In sharing the "good news" (gospel) do we? Do we share the good news? Or do we continually dwell on the bad news and think it our "godly duty" to bash everyone over the head continually about it? And how much bashing is enough to say one isn't lazy about bashing everyone over the head about the bad behaviours and false teachers out there?




Thank you Jesus that you are sufficient and all of our striving adds nothing to what You have done for us.

Wednesday, 1 November 2017

Can Jesus Do It?


In my internet wanderings I have come across several “former Christians” that I personally see as never truly having surrendered all to Jesus, never having completely confessed their inability to save themselves, and humbly receive the finished work and thereby sealed by Him forever, justified and sanctified by that mysterious union that can only happen through a complete spiritual rebirth. Why then, considering all these many whom I have encountered who also have fallen away, do I feel a special torment and suffering for Alice?

That is a question that I have been asking myself and the Lord for quite some time, and the reason I came back to it here these last couple of weeks is for that exact same reason.

Thankfully, Frank’s comment on my other blog shook the answer loose in my thoughts which kept me going in a circle with this. Thank you Frank, for being so...Frank, lol.

Frank said (among other things) that perhaps the Church had somehow let people like Alice down, allowing her to “slip through the cracks” and there’s the rub. I believe that deep down I think that I am responsible for having let her down by not preventing her from slipping through those cracks, or perhaps even in my flesh, my sinful mortality, saying or doing something that pushed her away from The Truth, the one she claims to still be seeking after.

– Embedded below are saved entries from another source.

| Crystal | Symmetry | Case | observed | Functional | Remark | Result |
|---|---|---|---|---|---|---|
| Na6BiAs | P4/mmm, #123 | - | - | r2SCAN meta-GGA | - | formation energy -0.49 eV per atom |
| Al8As7P | Pmm2, #25 | - | - | MS2 | doubtful | mean electron effective mass 0.31 electron masses |
| TaNbAsP | Pmm2, #25 | ε_[010] = +1.6%, uniaxial | - | r2SCAN meta-GGA | - | density of states within about 0.2 eV of the Fermi level 0.136 states/eV per atom |
| KCr2TiF11 | C2/m, #12 | - | - | PBE+U | - | largest spin moment on one atom 2.910 μB |
| Sb4S3Se3 | - | sheet | - | PBE+D3 | - | calculated band gap 1.00 eV |
| Ce3HfO8 | P4/mmm, #123 | 4.5 GPa | - | LAK | doubtful | hole mass (harmonic mean over directions) 1.500 m_e |
| Co2PSb | P-6m2, #187 | - | - | PET-OMat-S (machine-learned potential) | - | shear modulus (Hill average) 49.42 GPa; Young's modulus (Hill average) 133.8 GPa; elastic constant C11 209.7 GPa; elastic constant C12 125.7 GPa; elastic constant C13 120.9 GPa; elastic constant C33 217.1 GPa |
| HfZr3O8 | Pmm2, #25 | +0.8% (100) biaxial strain | - | DFT (PBEsol) | - | volume 11.1 Å³ per atom |
| La2FeAlO6 | P4/mmm, #123 | - | - | DFT (PBE) | - | lattice constant c 3.811 Å; density 6.790 g/cm³; mean distance to the nearest neighbour 2.058 Å |
| Ga3AlO6 | Cm, #8 | -3% (001) biaxial strain | Al0.5Ga1.5O3 (alloy, monoclinic beta, C2/m): band gap 5.15 eV (film, XPS energy loss onset) | HSE06@PBE | - | calculated band gap 4.70 eV |
| indium monosulfide (InS) | Fm-3m, #225 | - | InS (Pnnm): formation enthalpy -138 kJ/mol | r²SCAN+D3(BJ) | doubtful: it includes the strain energy of another functional's geometry | formation energy -0.60 eV per atom |
| fcc iridium | - | 12 GPa | Ir (Fm-3m) at ambient pressure: volume 14.15 Å³/atom (diffraction) | MEAM (force field) | - | volume 13.7 Å³ per atom |
| RhCoAl2 | Fm-3m, #225 | - | - | DFT (PBEsol) | - | calculated band gap 0.00 eV |
| Nb2CN | R-3m, #166 | - | - | DFT (PBEsol) | - | density of states within about 0.2 eV of the Fermi level 0.316 states/eV per atom; mean Fermi velocity 7.379 10⁵ m/s |
| PdNiGaAg | Cm, #8 | - | - | DFT-LDA | - | density of states within about 0.2 eV of the Fermi level 0.509 states/eV per atom; mean Fermi velocity 5.150 10⁵ m/s |
| Ni2MnTl | Fm-3m, #225 | - | - | r2SCAN meta-GGA | - | net magnetic moment 1.23 μB per atom |
| Zr4GeAlC2 | P-6m2, #187 | - | - | SevenNet-0 (machine-learned potential) | - | lowest optical phonon at the zone centre (negative if imaginary) 52.17 cm⁻¹ |
| ZrSnTe4 | - | sheet | - | DFT (PBEsol) | - | density of states within about 0.2 eV of the Fermi level 0.343 states/eV per atom |
| lithium indium telluride (LiInTe2) | P3m1, #156 | +1.5% (0001) biaxial strain | unstrained LiInTe2 (chalcopyrite, I-42d): band gap 1.46 eV | B3LYP | - | calculated band gap 0.92 eV |
| TaNbO4 | Cmmm | - | - | CHGNet 0.3.0 (machine-learned potential) | - | lowest optical phonon at the zone centre (negative if imaginary) 43.25 cm⁻¹ |
| thallium lead iodide (TlPbI3) | Pm-3m, #221 | - | - | revPBE | - | lowest optical phonon at the zone centre (negative if imaginary) -35.06 cm⁻¹ |
| Pb5SnSe6 | P2/m | - | - | PET-OMat-S (machine-learned potential) | - | volume 29.7 Å³ per atom |
| Pt2GeSi | P2_1, #4 | - | - | DFT (PBEsol) | - | density of states within about 0.2 eV of the Fermi level 0.301 states/eV per atom |
| rhodium germanide (RhGe) | F-43m, #216 | - | RhGe (Pnma): formation enthalpy -110 kJ/mol (by direct synthesis calorimetry) | PET-OMat-S (machine-learned potential) | - | formation energy -0.01 eV per atom |
| Li2HOCl | Pnma, #62 | +1.2% (001) biaxial strain | - | HSE06@PBE | - | calculated band gap 6.93 eV |
| Hf2Mo3C5 | R-3m, #166 | +1% (0001) biaxial strain | - | DFT (PBEsol) | - | volume 11.0 Å³ per atom |
| tin monoxide (SnO) | Pmn2_1, #31 | 2 GPa | SnO (P4/nmm) at ambient pressure: volume 17.46 Å³/atom (diffraction) | rVV10 | - | volume 18.1 Å³ per atom |
| InAlO3 | P6_3/mmc, #194 | +1% (10-10) biaxial strain | - | DFT-LDA | doubtful | hole mass (harmonic mean over directions) 1.467 m_e |
| CoCu5Sn6 | P-3m1, #164 | ε_[1-100] = -1%, uniaxial | - | DFT (PBEsol) | - | volume 17.9 Å³ per atom |
| rhombohedral barium titanate | - | - | BaTiO3 (tetragonal, P4mm): smallest direct gap 3.13 eV (single crystal, 298 K, from k^2 extrapolation, optical absorption edge) | HSEsol | - | calculated smallest direct gap 4.490 eV |
| delta′-dititanium nitride | - | -1.5% (100) biaxial strain | unstrained Ti2N (P42/mnm): density 4.91 g/cm³ (X-ray density); unstrained Ti2N (δ', I41/amd): a = 4.14, c = 8.805 Å (298 K, nominal composition, outside single-phase range) | DFT (PBEsol) | - | lattice constant c 8.649 Å; density 5.016 g/cm³; mean distance to the nearest neighbour 2.019 Å; shortest distance from N to its first shell of neighbours 2.018 Å; longest distance from N to its first shell of neighbours 2.079 Å; strain normal to the (100) plane 0.877 % |
| Hg4SSe3 | P3m1, #156 | - | - | DFT (PBEsol) | - | elastic constant C44 11.99 GPa; Poisson's ratio (Hill average) 0.377; longitudinal speed of sound in a polycrystal 3.004 km/s; transverse speed of sound in a polycrystal 1.336 km/s; elastic Debye temperature 147.9 K |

 In a comment to another blogger I suggested that we won’t change the evil we see all around us but need to take Jesus at His word that He will make everything beautiful in His time, and to continue to rail against all the things we see as wrong does nothing to change it. I need to take my own advice. I need to trust that Jesus HAS THIS under His control as well. I pray for Alice and her family that has been suffering as a result of her “transformation”, and pray that I can honestly let this go and leave her to Jesus to deal with her truly. Amen.